Users took to the comment section, flooding it with jabs like “I hope motherhood changes your soul,” “the irony in this is just wild,” and “hope this is a lesson to you.”
One user got thousands of likes on a comment asking, “Wait… That doesn’t go quite with your brand, right? What happened? 👀”
The discourse on X was even more brutal.
“The same Alex Cooper who’s built a career on telling women to stay single, abort their babies, and embrace their inner hoe … is celebrating her new pregnancy with her husband,” a user wrote. “You can’t make this s—t up folks.”
“Alex Cooper spent her life building the #1 podcast for women, telling them to hookup, be wh—s, avoid commitment, be raunchy and mock men… Nobody lies to women more than other women,” another user said.
They’re right that Cooper hasn’t exactly promoted traditional values when it comes to sex and dating. She made a name for herself — and secured a $125 million podcasting deal — by taking to the mic with graphic and shocking details about her own sex life.
She popularized an oral sex technique on her podcast, which she called the “Gluck Gluck 9000” featuring two hands and a vacuum seal. She’s told stories about flying to Paris to stay with a man she had never met, who she still had sex with though she didn’t like him.
She also has a lot of unhelpful advice for her audience. In one rant, Cooper told her listeners to ignore anyone who might say you shouldn’t kiss — or have sex — on a first date.
“No kissing on the first date? Well sometimes I f—k them on the first date,” she said in an April episode of her podcast. “You have to go based on what feels good to your body and what feels right to you.”

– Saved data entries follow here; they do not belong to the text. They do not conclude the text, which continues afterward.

* freestanding (111)-oriented Hf₀.₅Zr₀.₅O₂ thin film 5 cation layers thick, cut from the ferroelectric orthorhombic Pca2_1 phase, [001] polar axis, alternating Hf/Zr cation planes, F⁻ adsorption on the positive face and F-for-O substitution on the negative face, 3 of each per 91 Å² (1×2) cell: r2SCAN on r2SCAN+rVV10 geometries (remark: not checked against measurements; includes the effect of the field from its faces' net charge) excess energy per surface area (mean of both faces, relative to the crystal and free HF and H2O at 0 K) 0.651 J/m², energy relative to the bulk monoclinic (P21/c) phase and free HF and H2O at 0 K 239.1 meV per cation, energy change from the bare film (per pair of charges put on the faces, taking up HF and giving off H2O, negative if favorable) -2.880 eV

First-principles data

## ErMnGe(210) slab [Pnma]
r2SCAN meta-GGA results
remark: on (210), next to Er and Mn
energy of NH3's fragments side by side in r2SCAN: -1.65 eV

## NiTeO4 [P21/c], (11-1) surface
r²SCAN+U results
ionization energy: 7.57 eV

## TaTc(110) slab [Pm-3m]
BEEF-vdW, on RPBE's structures results
adsorption energy of H by BEEF-vdW: -0.75 eV

## SrPtIn4 [Cmcm], (021) surface
r2SCAN meta-GGA results
work function: 3.27 eV

## La2Cu2Al(011) slab [Immm]
r²SCAN+rVV10 results
work function: 2.58 eV

## Sr3Pd2Bi3(001) slab [Cmcm]
r2SCAN meta-GGA results
surface energy: 0.50 J/m²

## Zn7Be8IrS16 [P1]
r²SCANh results
largest atomic moment: 1.37 μB
magnetisation: 0.00 T
lead of parallel spins over the best other order: -2 meV per magnetic atom

## Ca3FeAlSi3O12 [Ia-3]
r²SCAN+U (on a learned potential's structures, which DFT didn't relax again where its forces were small, with any size correction from that potential's own relaxations) results
migration barrier for interstitial Cu along the easiest path: 0.273 eV

## AlWCl8 [Cmcm]
r2SCAN meta-GGA results
remark: the magnetic order is undecided
largest atomic moment: 0.54 μB
magnetisation: 0.04 T
lead of parallel spins over the best other order: 0.0 meV per magnetic atom

## Tb4Se5 [I4/m]
r²SCAN+rVV10 results
formation energy: -2.18 eV per atom

## zinc blende BeTe, start: r²SCAN
G0W0 from r²SCAN results
least direct gap by G0W0 from r2SCAN: 5.06 eV
excess of the least direct gap over the band gap by G0W0 from r2SCAN: 1.83 eV
experiment: smallest direct gap 4.1 eV (298 K)

## In24RuSi11S36 [P1]
HSE06 hybrid DFT results
calculated least direct gap: 0.96 eV

## Y3Cu2Ga [Cmcm]
r2SCAN meta-GGA results
shear modulus: 21 GPa
Young's modulus: 56 GPa

## Fe3Co4Si [I-4m2]
r2SCAN meta-GGA results
bulk modulus: 193 GPa

## CoCu3Al4(321) slab [Im-3m], spin polarisation off
r2SCAN meta-GGA results
surface energy: 1.54 J/m²

## Ti3Sn7O20 [Cmmm]
r2SCAN meta-GGA results
mean surface energy of the equilibrium shape: 1.26 J/m²
share of the equilibrium shape on its main form of face: 32 %
flatness of the equilibrium shape: 1.003
elongation of the equilibrium shape: 1.4
formation energy of a 5 nm particle: -2.163 eV per atom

[GGA-PBEsol] Ge8SeS3Te4, sheet: ΔE_mix vs. isostructural 2D Ge2SeTe and 2D Ge2STe = -0.658 meV atom⁻¹
[rMS-RPBEl] Ge4 S1 Se1 Te2, two-dimensional crystal (remark: doubtful: it includes the strain energy of another functional's geometry): ΔE_mix vs. isostructural 2D Ge2SeTe and 2D Ge2STe = -0.961 meV atom⁻¹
Calculated properties

| Formula | Symmetry | System | Method | Result |
|---|---|---|---|---|
| triclinic P4O7S | P-1, no. 2 | - | DFT (r2SCAN) | shear modulus 4 GPa; Young's modulus 10 GPa |
| monoclinic Ag2ZnSnTeS3 | Cm, no. 8 | - | G0W0 from r²SCAN (with r²SCAN's spin-orbit coupling added) | theoretical least direct gap by G0W0 with spin-orbit coupling 0.97 eV; theoretical excess of the least direct gap over the band gap by G0W0 with spin-orbit coupling 0.00 eV |
| hexagonal YPt2B | P6_222, no. 180 | (11-22)-oriented surface | DFT (r2SCAN) | surface energy 1.81 J/m2 |
| monoclinic FeCo6Zn3 | P2_1/m, no. 11 | (1 0 0)-oriented surface | RPBE | adsorption energy of whole CO2 in RPBE -0.78 eV |
| monoclinic Rb2Cr2O7 | C2/c, no. 15 | - | DFT (r2SCAN) | bulk modulus 20 GPa |
| K2NaInP2 | Ibam | - | DFT (r2SCAN) | bulk modulus 26 GPa |
| tetragonal La8Hf15Ir16Au | P-4m2, no. 115 | - | DFT (r2SCAN) | net magnetic moment 0.00 μB/atom |
| rhombohedral Bi6MoO12 | R-3, no. 148 | (10-10)-oriented surface | DFT (r2SCAN) | surface energy 0.29 J/m2 |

First-principles data

crystal	space group	method	remark	net magnetic moment μ [μB/atom]
LaP7	P21/c	HSE	-	0.00
Ga2TeSe4	I4/m	HSEsol	-	0.00
pentasulfur hexanitride	C2/c	r²SCAN	-	0.00
Sn2V	Fddd	GGA-PBEsol	-	0.00
CuBe2GaTe4	I-42m	r2SCAN+rVV10	-	0.00
thortveitite-type scandium digermanate	-	HSE	-	0.00
hexagonal perovskite Ba5Nb4O15	-	r²SCAN	-	0.00
Mn2S6Zr	P-3m1	r2SCAN+rVV10	the magnetic order is undecided	0.67
CaCs3Cu4O32S8	P1	r2SCAN+U	the magnetic order is undecided	0.06
Au4HfMg	C2/m	r²SCAN	-	0.00
LuAM (LuAM)	-	r²SCAN	-	0.00
CuPd72Si23	P1	r²SCAN	-	0.00
FePd2Pt2	C2/m	r²SCAN	-	0.95
AlGeTa	Fdd2	r²SCAN	-	0.00
NbVW2	Immm	r²SCAN	-	0.00
La4Ir2I	R-3m	r2SCAN+rVV10	-	0.00
BIn7La24O48	Cm	r2SCANh	-	0.00
LiO6TaTe	P-421m	r2SCAN+rVV10	-	0.00
ordered Mg0.4Cd0.2Zn0.4S	I-4m2	r2SCAN+rVV10	-	0.00
ThFeAsN	P4/nmm	r²SCAN	-	0.00
Al36MnTi36Zr35	R-3m	GGA-PBEsol	the magnetic order is undecided	0.02
Al4CN3Ti8	P-3m1	r²SCAN	-	0.00
Ag3O4	P21/c	r²SCAN	the magnetic order is undecided	0.09
Ca3Pd4Si4N3	I4/mmm	r²SCAN	-	0.00
ordered Cd0.8Zn0.2S	Cmc21	r²SCAN	-	0.00
Na2Se3Sn2	I213	r²SCAN	-	0.00
GeTi	P213	r²SCAN	-	0.00
CdCu2GeTe4	I-42m	r²SCAN	-	0.00
Cu7Ge	P21/m	r²SCAN	-	0.00
scandium metaphosphate	Cc	r²SCAN	-	0.00
IrO6Y3	R-3	HSE	-	0.00
BaNd2Cr2O7	I4/mmm	r²SCAN	4f moments left out	0.00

First-principles data

DFT-HSE06 predicts that near-interfacial V_O in an amorphous Al2O3/InGa3Zn2O8 bilayer, both layers amorphous (a-Al2O3 side of interface 1, d = 5.2 Å) (remark: one site in one model; one charge is only metastable; a lower structure may be missing; this method missed its lab check) has a +2/+1 trap level above the valence band edge of amorphous InGa3Zn2O8 of 3.66 eV and a +2/0 trap level above the valence band edge of amorphous InGa3Zn2O8 of 3.64 eV.
DFT-HSE06 predicts that V_O with 2 added F near the a-HfO2/a-InGa3Zn2O8 interface (a-HfO2 side of interface 2, d = 0.1 Å) (remark: one site in one model; a metastable level; includes a wider rearrangement of the stack; this method missed its lab check) has a +2/+1 trap level above the valence band edge of amorphous InGa3Zn2O8 of 1.30 eV and a +1/0 trap level above the valence band edge of amorphous InGa3Zn2O8 of 1.03 eV.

Her advice to her young female audience: “If you have some f—king friends who are prudes who are like, ‘You should never kiss on the first date, you’re going to give them the wrong impression, and they’re just going to think you’re a w—re.’ Okay, maybe for you, Cassandra, but I’m about to let him in all night.”
Cooper then alluded to the progression of her relationship with her husband — joking she didn’t let him perform oral sex on her on their first date and instead waited until their second.
None of it is wholesome family content, sure. Yes, it absolutely does teach young women bad lessons. And, sure, her prideful pregnancy pics are quite a pivot from this sort of rhetoric.
But would Cooper’s critics have preferred she stay in her lane, never find happiness, and push hookup culture on young women forever?
The ultimate takeaway from her arc to motherhood isn’t her hypocrisy. It’s that young women aren’t trapped in a lane forever. They can still turn a page, pursue love, and start a family.
Cooper is literally leading by example.
She’s not a conservative podcaster preaching to the choir about the importance of family. She’s teaching that lesson to her fan base of millions of young women who might not be inclined to believe that in the first place.
Cooper is giving her critics who believe in marriage and family a gift. She’s proving to young women that marriage and family are, in fact, what’s most important in the end — even if your path to getting there is a bit messy.